In November 2013, the lender reduced its rental cover requirements, meaning the rent required to cover mortgage payments is lower. While Felstead says this move was well received, he believes the lender should look to loosen its criteria in certain areas to open up to more experienced landlords.
One of these areas is the number of buy-to-let mortgages a landlord has. Presently, NIS will accept only customers with four or fewer mortgages but Felstead is mulling whether to increase this.
“We aim very much at the amateur landlord so the next thing we are discussing is whether we should look at the section of the market where they do this regularly,” he says. “We don’t want to be where the person has 40 or 50 properties but more like 10 or so. It’s just a question of whether we have an appetite for it.”
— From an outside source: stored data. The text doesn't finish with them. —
YCu4In (F-43m) (after r2SCAN structural relaxation) was studied in HSE06 (remark: its Fermi surface is small, so slight doping could change this greatly), where its ρ₀λ product (constant mean free path approximation) equals 641 ×10⁻¹⁶ Ω m².
Within r2SCAN+rVV10//rev-vdW-DF2, the reaction AlCl* + H* → Al* + HCl* on Al/Rh-terminated RhAl(110) (remark: this method puts whole depositions too far uphill) is found to have a surface reaction energy ΔE, each adsorbate in its own cell of 2.58 eV.
An In atom (neighbours O at 2.08, 2.15, 2.17, 2.19, 2.21 and 2.28 Å; nearest metal Ga at 3.00 Å; 4.9 Å from the defect) at an O vacancy (charge +1; the missing O was bonded to 1 In, 1 Ga and 1 Zn; nearest metals Ga at 1.9 Å, In at 2.1 Å, Zn at 2.1 Å, Zn at 3.4 Å and Ga at 3.5 Å) in amorphous In-Ga-Zn oxide (In:Ga:Zn = 1:2:1) was studied in LAK on r2SCAN geometries (remark: a learned potential made the glass; this form is never the stable one in HSE06), where its s-projected atomic spin population (PAW sphere) equals 0.003 electrons, its p-electron spin moment of the atom within its PAW sphere equals 0.003 electrons and its d-orbital spin population in the atom's PAW sphere equals 0.002 electrons.
Within RPBE ΔSCF on r2SCAN+rVV10 geometries, an O atom (bonded to 3 W of the surface; one of 3 alike) of reacted O3 (split into 3 × O (on W)) on bare W(110) slab (adsorbate coverage of 0.88 per nm²) (remark: its lab check passed, but had no case like this; other products may be lower) is found to have an O 1s BE (vs. E_F, one-point calibration to experiment) of 530.58 eV.
Within r2SCAN+rVV10, Cl adsorbed on clean Si(100)-p(2×2) with tilted dimers, 8.5 atoms/nm² (1.18 nm² supercell) (remark: a rebuilt layer, which a real surface needn't reach; from a provisional projection) is found to have a pre-modification mean ICOHP of the Si-Si back bonds that survive, at surface Si that becomes bonded to 1 added Cl of -5.62 eV and a mean ICOHP per intact Si–Si back bond in the modified surface, surface Si carrying 1 added Cl of -5.16 eV.
the reaction cyclo[C(CH2CH3)(SiI)CHCHCHCH]* → cyclo[C(CH2CH3)(Si)CHCHCHCH]* + I* on Si-terminated CoSi2(111) was studied in optB88-vdW//rev-vdW-DF2 (remark: the same calculation in rev-vdW-DF2 missed its lab check; the saddle has no imaginary mode on a rigid slab; an earlier saddle may be higher), where its intrinsic activation energy of the surface step, from the adsorbed reactant equals 0.41 eV.
the reaction Si(CH3)(N(CH3)2)* → SiN(CH3)2* + CH3* on Mo(110) was studied in RPBE//rev-vdW-DF2 (remark: not checked against measurements), where its surface reaction energy ΔE, each adsorbate in its own cell equals -0.43 eV.
An In atom (bonded to 4 O; to 6 O without the defect; 2.50 Å from the defect) at interstitial H (charge +1; as a hydroxyl; nearest metals In at 2.5 Å, Zn at 2.5 Å, Zn at 2.5 Å, Ga at 2.7 Å and Ga at 3.0 Å) in amorphous In-Ga-Zn oxide (In:Ga:Zn = 3:1:2) was studied in HSE06 on r2SCAN geometries (remark: such values missed their lab check, which had only other elements; a learned potential made the glass), where its indium-115 quadrupolar coupling C_Q equals 130 MHz.
substitutional S at a lattice site 2.2 Å below the stepped Ir(211) surface was studied in r2SCAN+rVV10 on rescaled rev-vdW-DF2 geometries (remark: the same calculation in rev-vdW-DF2 missed its lab check on pure metals; metastable, as the impurity lies over 1 eV lower away from the site), where its substitution energy of S for Ir (S referenced to gas-phase H2S minus H2, Ir to solid Ir) equals 2.05 eV and its segregation energy relative to the equivalent site 4.6 Å below the surface (negative if this site is favored) equals -0.66 eV.
the reaction Rh(acac)3* + H* → Rh(acac)2* + Hacac* on Rh(111) precovered with 5.1 H per nm² (1.57 nm² cell, Hacac: acetylacetone (enol), acac: acetylacetonate) was studied in harmonic transition-state theory on optB88-vdW//rev-vdW-DF2 (remark: the same calculation in rev-vdW-DF2 missed its lab check on clean surfaces' barriers; the barrier may be too low, as DFT didn't follow the whole path; DFT didn't follow the whole path; may be too fast, as any rise to the separated fragments isn't counted), where its log10 of the site-normalized forward rate constant in s⁻¹ at unit coverages, 200 °C equals -2.4, its log10 of the site-normalized forward rate constant in s⁻¹ at unit coverages, 300 °C equals 0.4 and its log10 of the site-normalized forward rate constant in s⁻¹ at unit coverages, 400 °C equals 2.4.
Within r2SCAN-D4//ωB97X-D3(BJ), the dissociation of an isolated RhF6 molecule into RhF5 and F⁻ upon capture of a free electron (remark: not checked against measurements) is found to have an E_th (thermochemical, 0 K) of -0.56 eV.
Pca2₁ ZrO2 with La on 12.5% and Ta on 12.5% of the cation sites (cell and ions relaxed to zero stress, single Zr24La4Ta4O64 SQS cell) was studied in r2SCAN+rVV10 (remark: the polar phase is strongly distorted), where its cell volume normalized per cation site equals 35.55 Å^3 and its mean polar off-site displacement of the anion sublattice from fluorite equals 0.169 Å.
Within PBE0-D3(BJ)/SMD//B3LYP-D4, rupture of the silicon–carbon bond of the low-k organosilicate model compound Si(OSiH3)3-CH3 by the F⁻ anion in an aqueous medium (3 additional explicit H₂O, etchant at 1 mol L⁻¹, associative reaction path) (remark: this method missed its lab check) is found to have a ΔG(separated reactants → reactant complex) at 25 °C of 44.2 kJ/mol, a relative Gibbs energy of TS1 (Si-F formation, 25 °C, separated reactants taken as zero) of 67.6 kJ/mol, a ΔG(separated reactants → intermediate adduct) at 25 °C of 56.7 kJ/mol, a Gibbs energy of the second transition state relative to the separated reactants (Si-O forms, Si-C breaks and H transfer, 25 °C) of 195.0 kJ/mol and a ΔG of the product complex vs. separated reactants (25 °C) of -43.7 kJ/mol.
Within ωB97M-V/SMD//B3LYP-D4 with 12 explicit outer waters and a learned potential's vibrations, the aqueous conversion of [Fe(NH3)2(OH)(H2O)2]⁺ (trigonal bipyramidal, quintet) to [Fe(NH3)2(OH)(H2O)3]⁺ (octahedral, quintet) (balanced by liquid water) (remark: not checked against measurements; unsure by about 10 kJ/mol) is found to have a ΔG°(25 °C) of 6.0 kJ/mol.
Pca2₁ HfO2 with Al on 6.25% and Nb on 6.25% of the cation sites (cell and ions relaxed to zero stress, single Hf28Al2Nb2O64 SQS cell) was studied in r2SCAN+rVV10, where its ECN(O) equals 3.3 and its d_mean(O), bond length equals 2.105 Å.
Within LDA, Fe-doped monoclinic HfO2 (P21/c) with Fe on 6.25% of cation sites and charge-compensating vacancies on 1.56% of O sites (cell and ions relaxed to zero stress, single Hf30Fe2O63 SQS cell) (remark: not checked against measurements) is found to have a shortest pseudocubic lattice parameter of 5.049 Å, a length of the middle pseudocubic axis of 5.118 Å and a max(a_pc, b_pc, c_pc) of 5.217 Å.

As firm believers in providing good service, Felstead and Bullard want to make it easier to transact with the lender. They plan to invest further in their BDM team over the coming year and will look to make case-processing easier by mechanising parts of the transaction and improving Live Talk, the lender’s live-chat service.
“It is very much about investing in our BDM support function; it is looking at Livetalk, which is well and truly loved by brokers. Can we enhance that? That is one thing we are looking at.”
“We recognise we have got things like case-tracking to come, scan and upload and, ultimately, a new website,” he adds.
The Council of Mortgage Lenders predicts the mortgage market will grow to around £222bn this year and £240bn in 2016. Moreover, most of the industry believes brokers will make up the lion’s share of this business.
RBS plans to increase its own lending this year. Felstead says: “The group is looking for about a 10 per cent [market share], which would be similar in the intermediary space. If you look at RBS as a retail bank, it wants to be multi-channel in terms of big branch networks, telephone operations, digital online and intermediary. But there is now an acceptance that mortgages are a core part of the group and [we expect brokers to account for between] 50 and 60 per cent of that.”
So if the CML is correct and lenders advance £222bn in 2015, the group will lend around £20bn this year, of which at least £10bn is likely to go through brokers. This would be a marked improvement on recent years, after the group lent £16.2bn in 2011, £14bn in 2012 and £14.3bn in 2013. The latest figures for 2014 show the group had already lent £15.1bn at the end of Q3.
Here to stay
After a few years in the wilderness, RBS is showing signs that it means business. Bullard says: “We don’t plan to stand still: expect more growth and more change, in a positive way for the customer.”
Felstead is equally bullish, and keen to stress that the ‘in-out’ approach for which NIS had become known in recent years is a thing of the past.
“The message we want to get across to the intermediary market is we are here to stay and we’re consistent,” he says. “RBS is comfortable with that, which has been a challenge in the past. We want to be seen as an important part of mortgage growth within the group.
“We have got to keep demonstrating that to brokers so that, hopefully, what went on many years ago will fade in the memory.”
For many brokers, it seems it already has.